Innovation Might Require Discomfort
In the real world, we work on project teams composed of different personalities, experts, and people that might have different goals altogether. Learning how to work with others, to reach a compromise, to reach consensus, and to gracefully disagree and engage in discussion is the mark of a mature thinker. We know that learning is not always the most comfortable activity a person can engage in, but that discomfort helps us to see our weaknesses and where we could do better.
It’s true, there might be a truly remarkable thinker and scholar out there who can develop their own ideas without the help of others–but I find it hard to believe that this is the case the majority of the time.
I believe it is important to recognize that it is rare for a single person to strike gold on a perfect new idea all by themselves–that successful design comes through collaboration and exposure to others.
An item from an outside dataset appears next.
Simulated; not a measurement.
{"series": "Guests making the same hops into vacancies of amorphous Ta₄N₅: hop 2, between sites of Ta", "what_changes": "the guest", "about": "These values are gathered from the members' own records, and the series may have further members that aren't given here. A pair of members is compared in the methods that have both. The methods disagree on it if two put it in opposite orders, each by more than any stated margin, and it's otherwise too close to tell if one is within that margin. Signs are counted likewise. A percentage is null where the mean size is within the margin. Agreement between methods doesn't show that they're right.", "quantities": [{"quantity": "the energy of putting the guest on that site, against both elements, in eV", "methods_and_checks": ["Plane-wave PAW DFT, on paths that a learned potential proposed, in cells of 100 to 120 atoms that learned potentials quenched. The other methods are single points on them, and PBEsol's and RPBE's are scaled to their own volumes. This sort of host hasn't been checked. In metallic glasses, changes between guests in the main method's mean activation over the host's own atom missed those in measured activation energies of diffusion by 105% of their size. Sites differ, and one guest's barriers in one host scatter by a median 60% of their mean."], "members": [{"member": "Li", "r²SCAN": 0.26, "PBEsol": 0.73, "RPBE": 0.18}, {"member": "B", "r²SCAN": 2.52, "PBEsol": 2.66, "RPBE": 2.23}, {"member": "Na", "r²SCAN": 1.07, "PBEsol": 1.61, "RPBE": 1.11}, {"member": "Mg", "r²SCAN": 0.57, "PBEsol": 0.9, "RPBE": 0.54}, {"member": "Si", "r²SCAN": 1.49, "PBEsol": 1.67, "RPBE": 1.4}, {"member": "P", "note": "With no vacancy beside it, the guest slid 1.4 Å off the site.", "r²SCAN": 1.16, "PBEsol": 1.53, "RPBE": 1.07}, {"member": "K", "r²SCAN": 2.45, "PBEsol": 2.86, "RPBE": 2.6}, {"member": "Ti", "r²SCAN": -0.95, "PBEsol": -0.83, "RPBE": -0.88}, {"member": "V", "r²SCAN": 0.18, "PBEsol": 0.34, "RPBE": 0.2}, {"member": "Cr", "note": "r²SCAN gives its element a larger moment, which can raise this value."}, {"member": "Mn", "note": "r²SCAN gives its element a larger moment, which can raise this value."}, {"member": "Fe", "note": "r²SCAN gives its element a larger moment, which can raise this value."}, {"member": "Co", "note": "r²SCAN gives its element a larger moment, which can raise this value."}, {"member": "Ni", "note": "r²SCAN gives its element a larger moment, which can raise this value."}, {"member": "Cu", "r²SCAN": 1.79, "PBEsol": 2.24, "RPBE": 1.69}, {"member": "Zn", "r²SCAN": 1.67, "PBEsol": 2.08, "RPBE": 1.6}, {"member": "Ga", "r²SCAN": 1.14, "PBEsol": 1.6, "RPBE": 1.19}, {"member": "Ge", "r²SCAN": 2.17, "PBEsol": 2.3, "RPBE": 2.01}, {"member": "Y", "r²SCAN": -0.93, "PBEsol": -0.82, "RPBE": -0.89}, {"member": "Zr", "r²SCAN": -1.2, "PBEsol": -1.1, "RPBE": -1.12}, {"member": "Nb", "r²SCAN": -0.24, "PBEsol": -0.14, "RPBE": -0.19}, {"member": "Mo", "r²SCAN": 0.9, "PBEsol": 0.99, "RPBE": 0.88}, {"member": "Ru", "r²SCAN": 1.57, "PBEsol": 1.94, "RPBE": 1.48}, {"member": "Rh", "r²SCAN": 1.3, "PBEsol": 1.79, "RPBE": 1.24}, {"member": "Pd", "r²SCAN": 1.51, "PBEsol": 1.93, "RPBE": 1.4}, {"member": "Ag", "r²SCAN": 2.56, "PBEsol": 2.85, "RPBE": 2.4}, {"member": "In", "r²SCAN": 2.48, "PBEsol": 2.74, "RPBE": 2.47}, {"member": "Sn", "r²SCAN": 2.47, "PBEsol": 2.8, "RPBE": 2.38}, {"member": "La", "r²SCAN": 0.08, "PBEsol": 0.24, "RPBE": 0.03}, {"member": "Hf", "r²SCAN": -1.0, "PBEsol": -0.9, "RPBE": -0.91}, {"member": "W", "r²SCAN": 1.46, "PBEsol": 1.4, "RPBE": 1.36}, {"member": "Re", "r²SCAN": 2.12, "PBEsol": 2.18, "RPBE": 2.06}, {"member": "Ir", "r²SCAN": 1.78, "PBEsol": 2.25, "RPBE": 1.72}, {"member": "Pt", "note": "With no vacancy beside it, the guest slid 1.0 Å off the site.", "r²SCAN": 1.37, "PBEsol": 1.97, "RPBE": 1.3}, {"member": "Au", "r²SCAN": 2.34, "PBEsol": 2.7, "RPBE": 2.19}]}, {"quantity": "the guest's binding to the vacancy, positive where they attract, in eV", "methods_and_checks": ["Plane-wave PAW DFT, on paths that a learned potential proposed, in cells of 100 to 120 atoms that learned potentials quenched. The other methods are single points on them, and PBEsol's and RPBE's are scaled to their own volumes. This sort of host hasn't been checked. In metallic glasses, changes between guests in the main method's mean activation over the host's own atom missed those in measured activation energies of diffusion by 105% of their size. Sites differ, and one guest's barriers in one host scatter by a median 60% of their mean."], "members": [{"member": "Li", "note": "The guest's places with and without the vacancy are 3.0 Å apart, so the difference between two sites would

The problems of today are sticky and complex; they require a multi-pronged approach that considers expert areas across several disciplines.
So it may not be easy to be an innovator, but it’s well worth the effort. We grow as human beings from moments of discomfort and we shouldn’t shy away from engaging in tough exercises of critical thinking.
So what of the future?
If there was something I could share with my future students, it would be this: learning with me will provide an experience unlike any other you have ever had before. A class with me will be so much more than a semester full of lectures paired with the expectation that you take notes, a midterm, a final, a project, and BAM! You earn a grade. You’re done. A class with me will be a fuzzy blend of what you expect based on past experience and what you will be exposed to in an innovative, exciting learning environment.
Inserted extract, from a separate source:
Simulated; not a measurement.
{"formula": "Sc4AsTe4", "space_group": "C2/m", "property": "surface energy and work function", "of": {"face": "(1 0 1)", "termination": "ScTe2 (out of Sc4AsTe4), with Sc3AsTe2 (out of Sc4AsTe4) at 2.84 Å and Sc4AsTe4 at 5.69 Å beneath it as cut"}, "method": {"name": "r²SCAN+rVV10 on a slab", "program": "dft", "known_error": "In our r²SCAN tests, work functions were 0.2 eV too low on average and up to 0.7 (37 faces of 16 crystals), and five elements' mean surface energies within 21% of measurement; compounds' are untested."}, "notes": ["The surface stress is rough: in our test on one face of a metal, it went from 0.8 to 1.9 N/m with the mesh and the thickness.", "The cut isn't flat, but goes round some atoms.", "The cut breaks 12.1 Sc–Te (2.93 to 2.98 Å) bonds per nm², for the two new faces together.", "The slab is bare and stoichiometric. A learned potential (PET-OMat) chose its cut and starting positions, from which r²SCAN+rVV10 relaxed it. A reconstruction may have been missed, and no other thickness was tried.", "The values leave out spin–orbit coupling."], "values": {"surface_energy_J_per_m2": 0.7, "work_function_eV": 4.54, "tensile_surface_stress_averaged_over_directions_N_per_m": 0.0, "outer_atoms_move_out_from_slab_middle_A": {"Sc": -0.22, "Te": {"least": -0.38, "greatest": 0.1}}}, "structure": {"cell": {"a": 13.505, "b": 4.038, "c": 9.969, "beta": 120.14}, "sites": [["Sc", "4i", 0.1919, 0, 0.2908], ["Sc", "4i", 0.4101, 0, 0.0918], ["As", "2a", 0, 0, 0], ["Te", "4i", 0.1945, 0, 0.7977], ["Te", "4i", 0.4009, 0, 0.5962]], "relaxed_in": "r²SCAN+rVV10", "starting_structure": "a guess, made by putting other elements into another crystal's structure, and relaxing or resizing it with learned potentials", "slab": {"atoms": 36, "thickness_A": 11.4, "surface_cell": {"a": 4.04, "b": 20.42, "gamma": 90.0}}}, "ground_state": {"method": "r²SCAN+rVV10", "program": "dft", "energy_above_hull_meV_per_atom": 11, "magnetic_order": "none"}, "notes_on_the_results": {"notes": ["Another cut of this face gives 0.6 J/m²."]}, "run_times": {"this_property": ["The learned potential PET-OMat, first guess at the structure, which DFT may not use (9 atoms): 9 s on 4 vCPUs (AMD EPYC).", "The learned potential PET-OMat, screening and relaxations of candidate slabs, 3 runs (at most 112 atoms): from 28 s (1 face) to 2.0 min (18 faces) on 16 vCPUs, summing to 3.0 min.", "r²SCAN+rVV10 relaxation in a fixed cell, 4 runs (cell with vacuum): from 31 s (18 atoms, 81 k-points, 4 steps) to 95 s (36 atoms, 16 k-points, 4 steps) on 16 vCPUs, summing to 3.6 min.", "r²SCAN+rVV10 single point, 7 runs: from 20 s (9 atoms, 828 k-points) to 78 s (9 atoms, 966 k-points) on 16 vCPUs, summing to 4.6 min.", "Together these used 3.0 vCPU-hours.", "These runs were for 4 cuts of its faces together."]}}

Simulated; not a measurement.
{"property": "how strain changes a point defect's energies", "host": "monoclinic ZrO2", "formula": "ZrO2", "defect": "Mn on a site of Zr", "symbol": "Mn_Zr", "method": "Plane-wave PAW DFT, in a supercell of 144 sites with one k-point away from Γ, Gaussian smearing of 0.01 eV and no symmetry, at 0 K and without vibrations, dispersion or spin–orbit coupling. Each charge starts from its own lowest site, structure and spin, which a search of many sites, rebonded shapes and random moves had found in r²SCAN and HSE06, without strain. HSE06 relaxed the atoms to 0.005 eV/Å without strain, and to 0.01 at each strain of the series. DD-r²SCAN and r²SCAN each moved the atoms again, without strain. Each method has its own lattice and elastic constants, and its cutoff's middle is 510 eV in HSE06, 570 eV in DD-r²SCAN and 570 eV in r²SCAN. DD-r²SCAN is a dielectric-dependent global hybrid on r²SCAN, whose 20.6% of exact exchange is the inverse of r²SCAN's optical permittivity. Each relaxed cell was searched for lower electronic states, with an open shell's net spin held. A strained one starts from the unstrained structure and magnetic order, so another form may come lower under strain. Dipoles come from the stress less the perfect supercell's, averaged over the defect's own symmetry. Charged formation energies have Kumagai and Oba's correction, with r²SCAN's static permittivity and its slope in the strain. Their dipoles take the band edge's own slope, in place of the program's estimated offset.", "known_error": "Against measurements, and as a share of their mean size, HSE06 missed the volumes of 12 dopants in Si, Ge, GaAs and diamond by 20% on average, the pressure shifts of 16 levels in Si, Ge, GaAs and InP by 19%, and the traceless dipoles of 6 defects in Si and diamond by 26%, with every clear sign right. Most of those levels' shifts are largely the band's own. No other host was checked, and so no oxide or nitride.", "definitions": "Strain and stress are positive in tension. The conventional cell's a lies along x and its b in the plane of x and y, and tensors are listed as xx, yy, zz, yz, xz and xy. The elastic dipole is minus the formation energy's slope in the strain, with the atoms' chemical potentials fixed. The relaxation volume is that energy's slope in the pressure, where 1 Å³ is 6.24 meV/GPa. It's the crystal's change of volume at a fixed number of sites. A charged defect's values depend on where its electrons go, and have the Fermi level tied to the valence band's top unless they name the conduction band. Where a strain splits either edge, dipoles and slopes take its mean, while the series takes the highest valence state and the lowest conduction one. Under biaxial strain the crystal is a film on the named plane with a free face, and under uniaxial stress a bar along the named direction with free sides, both by linear elasticity. The values hold only for the printed form and its copies under the host's symmetry. Any form on an unlike site or along an unlike bond wasn't strained, though it can lie close in energy and have slopes of the other sign.", "notes": ["By the search it can also take the charge +1 and +2, at which it wasn't strained.", "All the methods share a supercell and k-point that needn't have the host's symmetry. Where an unpaired electron has nearly equal orbitals to choose from, that can pick one or turn the dipole."], "host_crystal": {"space_group": "P2_1/c", "a_b_c_Å": {"HSE06": [5.15, 5.197, 5.323], "DD-r²SCAN": [5.135, 5.199, 5.305], "r²SCAN": [5.153, 5.225, 5.33]}, "β_in_HSE06_degrees": 99.6, "volume_per_atom_Å3": {"HSE06": 11.71, "DD-r²SCAN": 11.65, "r²SCAN": 11.8}, "bulk_modulus_GPa": {"HSE06": 203, "DD-r²SCAN": 185, "r²SCAN": 176}, "elastic_constants_in_HSE06_GPa": {"C11": 344, "C12": 177, "C13": 107, "C15": 45, "C22": 393, "C23": 170, "C25": -6, "C33": 293, "C35": 1, "C44": 87, "C46": -10, "C55": 92, "C66": 130}, "band_gap_eV": {"HSE06": 5.3, "DD-r²SCAN": 6.02, "r²SCAN": 4.15}, "gap_under_pressure_meV_per_GPa": {"HSE06": -3.6, "DD-r²SCAN": 1.9, "r²SCAN": 0.8}, "dipole_to_add_per_unit_charge_for_the_conduction_band_in_HSE06_eV": [0.1, 3.7, -3.5, 0.0, -2.1, 0.0]}, "states": [{"charge": 0, "net_spin_μB": 3, "structure_in_HSE06": {"point_group_within_0.04_Å": "1", "in_words": "One Mn has 6 O at 1.83 to 2.15 Å, and lies 0.31 Å from a site of Zr, which in the perfect crystal has 7 neighbours at a mean 2.15 Å. The host's other largest moves are O by 0.32 Å. The largest moments, in μB, are 2.95 on Mn.", "nearest_atoms_Å": ["Mn 0.00 0.00 0.00", "O -1.53 -1.01 -0.06", "O -0.63 0.71 -1.58", "O -0.92 1.41 0.92", "O 1.11 -1.40 -0.95", "O 1.57 1.13 -0.62", "O 0.77 -1.21 1.59", "O 1.43 1.31 2.11"]}, "Bader_charges_and_volumes_in_HSE06": "Mn +2.06 e and 7.2 Å³; the perfect host's O -1.36 e and 12.7 Å³; the perfect host's Zr +2.73 e and 9.8 Å³", "elastic_dipole_eV": {"HSE06": [-8.0, -13.5, -4.7, 0.9, 2.7, 5.7], "DD-r²SCAN": [-7.8, -14.6, -3.9, 1.0, 2.4, 6.0], "r²SCAN": [-7.2, -13.6, -3.6, 0.9, 2.2, 5.7]}, "relaxation_volume_Å3": {"HSE06": -6.1, "DD-r²SCAN": -5.5, "r²SCAN": -5.4}, "slopes_of_the_formation_energy": {"meV_per_%_of_biaxial_strain": {"(0 0 1)": {"HSE06": 181, "DD-r²SCAN": 194, "r²SCAN": 180}}, "meV_per_%_of_strain_under_uniaxial_stress": {"[1 0 0]": {"HSE06": 33, "DD-r²SCAN": 26, "r²SCAN": 25}}}}, {"charge": -1, "net_spin_μB": 4, "structure_in_HSE06": {"point_group_within_0.04_Å": "1", "in_words": "One Mn has 2 O at 1.88 to 1.92 Å and 4 O at 2.08 to 2.26 Å, and lies 0.26 Å from a site of Zr, which in the perfect crystal has 7 neighbours at a mean 2.15 Å. The largest moments, in μB, are 3.73 on Mn.", "nearest_atoms_Å": ["Mn 0.00 0.00 0.00", "O -1.59 1.01 -0.10", "O -0.67 -0.75 -1.64", "O 1.60 -1.13 -0.70", "O 0.76 1.26 1.54", "O -1.07 -1.61 0.97", "O 1.27 1.53 -1.07"]}, "Bader_charges_and_volumes_in_HSE06": "Mn +1.90 e and 8.2 Å³", "elastic_dipole_eV": {"HSE06": [1.1, -4.2, -2.3, -3.1, -0.4, -0.9], "DD-r²SCAN": [1.4, -5.1, -0.8, -2.9, -0.5, -0.7], "r²SCAN": [1.2, -4.9, -0.9, -2.7, -0.4, -0.7]}, "relaxation_volume_Å3": {"HSE06": -0.9, "DD-r²SCAN": 0.2, "r²SCAN": 0.0}, "relaxation_volume_with_the_Fermi_level_at_the_conduction_band_Å3": {"HSE06": -0.3, "DD-r²SCAN": -0.1, "r²SCAN": -0.1}, "slopes_of_the_formation_energy": {"meV_per_%_of_biaxial_strain": {"(0 0 1)": {"HSE06": 8, "DD-r²SCAN": 27, "r²SCAN": 26}}, "meV_per_%_of_strain_under_uniaxial_stress": {"[1 0 0]": {"HSE06": -33, "DD-r²SCAN": -39, "r²SCAN": -35}}}}, {"charge": -2, "net_spin_μB": 5, "structure_in_HSE06": {"point_group_within_0.04_Å": "1", "in_words": "One Mn has 7 O at 2.09 to 2.45 Å, and lies on a site of Zr, which in the perfect crystal has 7 neighbours at a mean 2.15 Å. The largest moments, in μB, are 4.55 on Mn.", "nearest_atoms_Å": ["Mn 0.00 0.00 0.00", "O -1.75 1.10 -0.33", "O -1.15 -1.60 0.76", "O 0.75 1.47 1.47", "O -0.73 -0.74 -1.98", "O 1.70 -1.20 -1.04", "O 1.22 1.58 -1.24", "O 1.26 -1.17 1.74"]}, "Bader_charges_and_volumes_in_HSE06": "Mn +1.57 e and 9.8 Å³", "elastic_dipole_eV": {"HSE06": [9.7, 2.7, -0.6, 0.0, 0.0, 0.3], "DD-r²SCAN": [10.5, 2.0, 1.5, 0.0, -0.3, 0.3], "r²SCAN": [9.4, 1.1, 1.0, 0.0, -0.2, 0.2]}, "relaxation_volume_Å3": {"HSE06": 3.1, "DD-r²SCAN": 4.8, "r²SCAN": 4.2}, "relaxation_volume_with_the_Fermi_level_at_the_conduction_band_Å3": {"HSE06": 4.3, "DD-r²SCAN": 4.1, "r²SCAN": 4.0}, "slopes_of_the_formation_energy": {"meV_per_%_of_biaxial_strain": {"(0 0 1)": {"HSE06": -129, "DD-r²SCAN": -111, "r²SCAN": -96}}, "meV_per_%_of_strain_under_uniaxial_stress": {"[1 0 0]": {"HSE06": -87, "DD-r²SCAN": -98, "r²SCAN": -90}}}}], "levels": [{"transition": "(0/-1)", "above_the_valence_band_eV": {"HSE06": 1.92, "DD-r²SCAN": 2.26, "r²SCAN": 1.78}, "growth_of_its_distance_from_the_valence_band_meV_per_GPa": {"HSE06": 32, "DD-r²SCAN": 35, "r²SCAN": 34}, "growth_of_its_distance_from_the_conduction_band_meV_per_GPa": {"HSE06": -36, "DD-r²SCAN": -33, "r²SCAN": -33}}, {"transition": "(-1/-2)", "above_the_valence_band_eV": {"HSE06": 2.8, "DD-r²SCAN": 3.1, "r²SCAN": 2.39}, "growth_of_its_distance_from_the_valence_band_meV_per_GPa": {"HSE06": 25, "DD-r²SCAN": 28, "r²SCAN": 26}, "growth_of_its_distance_from_the_conduction_band_meV_per_GPa": {"HSE06": -29, "DD-r²SCAN": -27, "r²SCAN": -25}}], "agreement_of_the_methods": "Each of the defect's volumes and slopes has 3 methods. Of the 14 that aren't close to zero, they differ on the sign of 1 (the volume of the charge -1), and their range is a median 12% of the largest size. They agree on the order of the charges' volumes.", "series_in_HSE06": {"hydrostatic_pressure": {"volume_change_%": [-1.5, 0.0, 1.5], "pressure_GPa": [2.91, 0.0, -3.05], "band_gap_eV": [5.294, 5.296, 5.311], "charge_0": {"change_in_formation_energy_meV": [-109, 0, 114], "mean_distance_from_Mn_to_its_5_nearest_O_Å": [1.924, 1.931, 1.938]}, "charge_-1": {"change_in_formation_energy_meV": [-7, 0, 21], "mean_distance_from_Mn_to_its_3_nearest_O_Å": [1.955, 1.96, 1.963]}, "charge_-2": {"change_in_formation_energy_meV": [76, 0, -52], "mean_distance_from_Mn_to_its_5_nearest_O_Å": [2.189, 2.196, 2.206]}, "(0/-1)_above_the_valence_band_eV": [2.024, 1.922, 1.829], "(-1/-2)_above_the_valence_band_eV": [2.882, 2.799, 2.727]}, "biaxial_strain_on_(0 0 1)": {"strain_%": [-2.0, -1.0, 0.0, 1.0, 2.0], "stress_GPa": [-8.19, -4.09, 0.0, 3.97, 7.74], "volume_change_per_unit_strain": 1.05, "band_gap_eV": [5.553, 5.396, 5.296, 5.226, 5.17], "rise_of_the_valence_top_beyond_its_mean_slope_meV": [-42, -12, 0, -10, -36], "charge_0": {"change_in_formation_energy_meV": [-392, -191, 0, 170, 318], "mean_distance_from_Mn_to_its_5_nearest_O_Å": [1.914, 1.922, 1.931, 1.94, 1.948]}, "charge_-1": {"change_in_formation_energy_meV": [-43, -9, 0, 4, -1], "mean_distance_from_Mn_to_its_3_nearest_O_Å": [1.976, 1.947, 1.96, 1.969, 1.977]}, "charge_-2": {"change_in_formation_energy_meV": [305, 145, 0, -122, -228], "mean_distance_from_Mn_to_its_5_nearest_O_Å": [2.164, 2.18, 2.196, 2.211, 2.224]}, "(0/-1)_above_the_valence_band_eV": [2.271, 2.104, 1.922, 1.756, 1.603], "(-1/-2)_above_the_valence_band_eV": [3.147, 2.953, 2.799, 2.673, 2.573]}, "uniaxial_stress_along_[1 0 0]": {"strain_%": [-1.0, 0.0, 1.0], "stress_GPa": [-2.3, 0.0, 2.43], "volume_change_per_unit_strain": 0.47, "band_gap_eV": [5.296, 5.296, 5.285], "charge_0": {"change_in_formation_energy_meV": [-31, 0, 35], "mean_distance_from_Mn_to_its_5_nearest_O_Å": [1.928, 1.931, 1.934]}, "charge_-1": {"change_in_formation_energy_meV": [33, 0, -32], "mean_distance_from_Mn_to_its_3_nearest_O_Å": [1.952, 1.96, 1.966]}, "charge_-2": {"change_in_formation_energy_meV": [87, 0, -88], "mean_distance_from_Mn_to_its_5_nearest_O_Å": [2.195, 2.196, 2.199]}, "(0/-1)_above_the_valence_band_eV": [1.986, 1.922, 1.855], "(-1/-2)_above_the_valence_band_eV": [2.854, 2.799, 2.743]}}, "run_times": ["HSE06 relaxation and search for lower states of the perfect supercell, in the DFT code (144 atoms): 37 s on one H200.", "HSE06 relaxation and search for lower states, in the DFT code, 3 runs (144 atoms): 25 to 31 s each on one H200.", "HSE06 relaxations and searches for lower states under strain of the perfect supercell, in the DFT code, 2 runs (144 atoms): 54 to 107 s each on one H100.", "HSE06 relaxations and searches for lower states under strain of the perfect supercell, in the DFT code (144 atoms): 51 s on one H200.", "HSE06 relaxations and searches for lower states under strain, in the DFT code, 3 runs (144 atoms): 152 to 203 s each on one H200.", "DD-r²SCAN relaxation and search for lower states of the perfect supercell, in the DFT code (144 atoms): 49 s on one H200.", "DD-r²SCAN relaxation and search for lower states, in the DFT code, 3 runs (144 atoms): 34 to 46 s each on one H200.", "r²SCAN relaxation and search for lower states of the perfect supercell, in the DFT code (144 atoms): 147 s on 8 vCPUs (AMD EPYC).", "r²SCAN relaxation and search for lower states, in the DFT code, 3 runs (144 atoms): 164 to 207 s each on 8 vCPUs (AMD EPYC)."]}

A class with me wouldn’t be fulfilling its purpose if it wasn’t helping you learn how to think. What kind of information or data do you need to get your hands on to begin to address the the problem? Where do you find this information? Once you have it, how will you use it? These are all questions I will ask you to think about and answer for yourselves. And you will be required to think–which can be a little uncomfortable if you have not had much practice doing this in school.
I don’t want to put down your educational experience to date; on the contrary, I applaud your resilience and determination to continue your education. Your life experience has helped make you who you are and there is no doubt that you have had many many valuable learning experiences in both contemporary and traditional classrooms.
I recognize that I am not a fully formed person yet. I don’t know everything. But, I’m curious and as a lifelong learner, I am cognizant that there will always be things that I don’t know–and yet, much that I do! In my classroom, we are learning together. I rely on the fresh eyes of my students to help me continuously reevaluate whether my approaches and/or courses are providing skills that are useful.
Everyone has had a different background and experience, and thus, each individual in the classroom has a unique set of skills and qualities they bring with them. I’m here to hear your story, I’m here to help you achieve your goals.
I want my students to embrace learning with a positive attitude. I expect my students to try, to explore new ideas, and to never forget that failure does not mean that learning is over. Give yourself permission to walk your own path and you will be successful.